Catholics in Muscatine venerate relics of well-known saints

Lindsay Steele
Father Carlos Martins talks about relics at Ss. Mary & Mathias Parish June 30.

By Lindsay Steele
The Catholic Messenger

MUSCATINE — Ss. Mary & Mathias Parish hosted an exposition of more than 150 relics last month, some of them more than 2,000 years old.

Participants could choose to venerate a portion of the Veil of Our Lady and a piece of Jesus’ cross and relics from St. Joseph, St. Maria Goretti, St. Therese of Lisieux and St. Francis of Assisi among other well-known saints.

Prior to the exposition in Gannon Hall, Father Carlos Martins of the Michigan-based Companions of the Cross gave a presentation in the church. Saints “live their lives as giant billboards pointing to God,” he said.


Father Martins explained the significance of the reliquaries (containers) for the relics. A handwritten label bearing the saint’s name is fastened to the back of the reliquary with threads and a red wax seal that bears the insignia of the issuing religious authority. This setup guards against tampering, he said. An official document called an “authentic” accompanies each first-class relic.

He offered a brief explanation about the three classes of relics. First-class relics are part of a saint’s body or are connected directly to the Lord’s Passion. Second-class relics include pieces of the saint’s clothing or something used by the saint. Third-class relics are objects that have been touched to a first-class relic.

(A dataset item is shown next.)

We ran r2SCAN+rVV10 on a single Se atom on freestanding graphene with one N-substituted nanopore (six-carbon ring removed, all 6 rim C atoms replaced) (remark: not checked against measurements; roughly relaxed, and needn't be a minimum or a saddle) and found that its energy relative to the free atom (held at the neck of the widest channel) is -0.87 eV.
When one Au atom on free-standing monolayer GaSe with one Se vacancy in the upper face is calculated with r2SCAN+rVV10 (remark: this method missed its lab check; the highest hop lies on one face, not in the crossing), the energy of the transition state for crossing the sheet, with the free atom as zero is -0.72 eV, the energy relative to bulk Au at the transition state for passing through is 3.10 eV and the transition-state energy for passing through the sheet, relative to an adatom on the pristine sheet is 0.20 eV.
When single V atom on freestanding 1T-HfSe2 monolayer with two Se vacancies at nearest sites on opposite faces is calculated with r2SCAN+rVV10 (remark: this method missed its lab check; the top is a crossing of two electronic states; the empty opening is metastable), the energy of the transition state for crossing the sheet, with the free atom as zero is -2.52 eV, the energy relative to bulk V at the transition state for passing through is 2.39 eV and the transition-state energy for passing through the sheet, relative to an adatom on the pristine sheet is 0.48 eV.
When one Re atom on free-standing monolayer h-BN with a single B vacancy whose 3 rim atoms are replaced by O is calculated with RPBE on r2SCAN+rVV10 geometries (remark: the same calculation in r2SCAN+rVV10 missed its lab check; the top is a crossing of two electronic states; a second code binds it more weakly), the energy of the transition state for crossing the sheet, with the free atom as zero is 2.13 eV.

Araceli Arellano venerates relics June 30 at Ss. Mary & Mathias Parish in Muscatine.

Father Martins encouraged the gathering to attend Mass regularly, participate regularly in the sacrament of reconciliation and forgive others if they desire to enter more fully into a relationship with God. He believes forgiving others is the most difficult aspect of the faith. He described in vivid detail the suffering St. Maria Goretti experienced at the hands of her killer, Alessandro Serenelli. Despite her agony, she forgave Serenelli. He later repented in prison for her murder and, when he was released, dedicated the remainder of his life to piety and service.

Father Martins said the Vatican contributed many of the relics in his collection. He travels throughout the country for the purpose of evangelization. Participants may not view the relics until he finishes his presentation.

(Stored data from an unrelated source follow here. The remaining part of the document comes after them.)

First-principles data

According to DFT (r2SCAN), ordered Sr0.5Ca0.5Ag2 (space group Imm2) has a mean Bader charge (Sr) of 1.36 e, a mean Bader charge (Ca) of 1.40 e and a mean Bader charge (Ag) of -0.69 e.
According to DFT (r2SCAN), Sc2AgAu (space group P4/mmm) has a states at the Fermi level per eV per atom of its element (Sc 3d) of 0.87, a states at the Fermi level per eV per atom of its element (Ag 4d) of 0.080 and a states at the Fermi level per eV per atom of its element (Au 5d) of 0.078.
According to DFT (r2SCAN), Sc6Ga2Al (space group Immm) has a colour CIELAB (L*) of 78, a colour CIELAB (a*) of 1, a colour CIELAB (b*) of 5 and a colour CIELAB (C*) of 5.
At the DFT (r2SCAN) level, YPd2Al (space group P6_3/mmc) shows a volume of 18.7 Å³ per atom.
According to DFT (r2SCAN), TlAg3F7 (space group Cm) has a nearest neighbours (Tl–F) of 2.20 Å and a nearest neighbours (Ag–F) of 2.24 Å.
According to r2SCAN+U+rVV10, Cs4Mn3SnCl12 (space group Im-3m) has a formation energy of -1.89 eV per atom.
According to r2SCAN+U, Ba2Cu3F10 (space group C2/m) has a volume of 13.4 Å³ per atom.
According to hybrid DFT (HSE06), Sr2ZnTeO6 (space group C2/m) has a theoretical band gap of 3.46 eV. In the lab, it shows a band gap of 4.14 eV (powder, 298 K, diffuse reflectance).
According to DFT (r2SCAN), AgAu2Bi2 (space group P4/mbm) has a colour CIELAB (L*) of 86, a colour CIELAB (a*) of -1, a colour CIELAB (b*) of 4 and a colour CIELAB (C*) of 4.
According to r2SCAN+U, BiCo2O6 (space group P-31m) has a log moment slope with log volume of 0.36 and a hydrostatic bulk modulus of 189 GPa.
At the DFT (r2SCAN) level, Y3Co4B4N3 (space group I4/mmm) shows a mean Bader basin volume (Y) of 12.7 Å³, a mean Bader basin volume (Co) of 11.6 Å³, a mean Bader basin volume (B) of 6.6 Å³ and a mean Bader basin volume (N) of 13.4 Å³.
According to DFT (r2SCAN), (H3O)K(HSO4)2 (space group P2_1/c) has an energy above hull of 0.0 meV/atom, a cohesive energy of 3.97 eV/atom and a density of 2.11 g/cm³.
At the DFT (r2SCAN) level, LaPd7O12 (space group Im-3) shows an electrons per atom (filled shells, O 2p) of 4.8 and a band centre from the Fermi level (filled shells, O 2p) of -4.24 eV.
According to r2SCAN+rVV10, SrAgPb2Cl8 (space group P2/m) has a mean Bader basin volume (Ag) of 17.6 Å³, a mean Bader basin volume (Sr) of 19.5 Å³, a mean Bader basin volume (Pb) of 23.4 Å³ and a mean Bader basin volume (Cl) of 33.2 Å³.
According to DFT (r2SCAN), CaMg5As4 (space group P-3m1) has a nearest neighbours (Mg–As) of 2.62 Å and a nearest neighbours (Ca–As) of 3.07 Å.
At the DFT (r2SCAN) level, Li2BiPaO6 (space group R-3) shows a nearest neighbours (Li–O) of 1.95 Å, a nearest neighbours (Bi–O) of 2.10 Å and a nearest neighbours (Pa–O) of 2.18 Å.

Though he believes he has witnessed miracles in the presence of the relics, the relics do not have magical powers. “Any good that comes about is God’s doing,” he said. Expositions are about giving people “an experience of the living God through the relics.”

Parishioner Adrian Arellano Garcia said he appreciated the opportunity to venerate relics of well-known saints. Seeing small fragments of Jesus’ cross and the spear that pierced Jesus “was certainly something unique.” He believes the veneration of relics is a faith-rekindling activity that transcends cultural boundaries. Participants, regardless of language or country of origin, ask for intercession and touch religious objects to the relics. “The language of faith is universal and very expressive,” he said.

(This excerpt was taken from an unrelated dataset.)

{"formula": "Mg3WO6", "sg": "R-3", "xc": "DFT (PBEsol)", "theoretical widest gap near the Fermi level [eV]": 3.329, "theoretical gap between filled and empty levels [eV]": 3.329}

“I thought it was a great night,” said Father Chris Weber, pastor of the Mus­catine parish. “Father Martins spoke about being open to the work of the Holy Spirit — and the Holy Spirit was definitely working! The veneration of relics is a part of our faith that I find very intriguing. It was a blessing to see the Lord use these sacred items to communicate his grace to the people who were there.”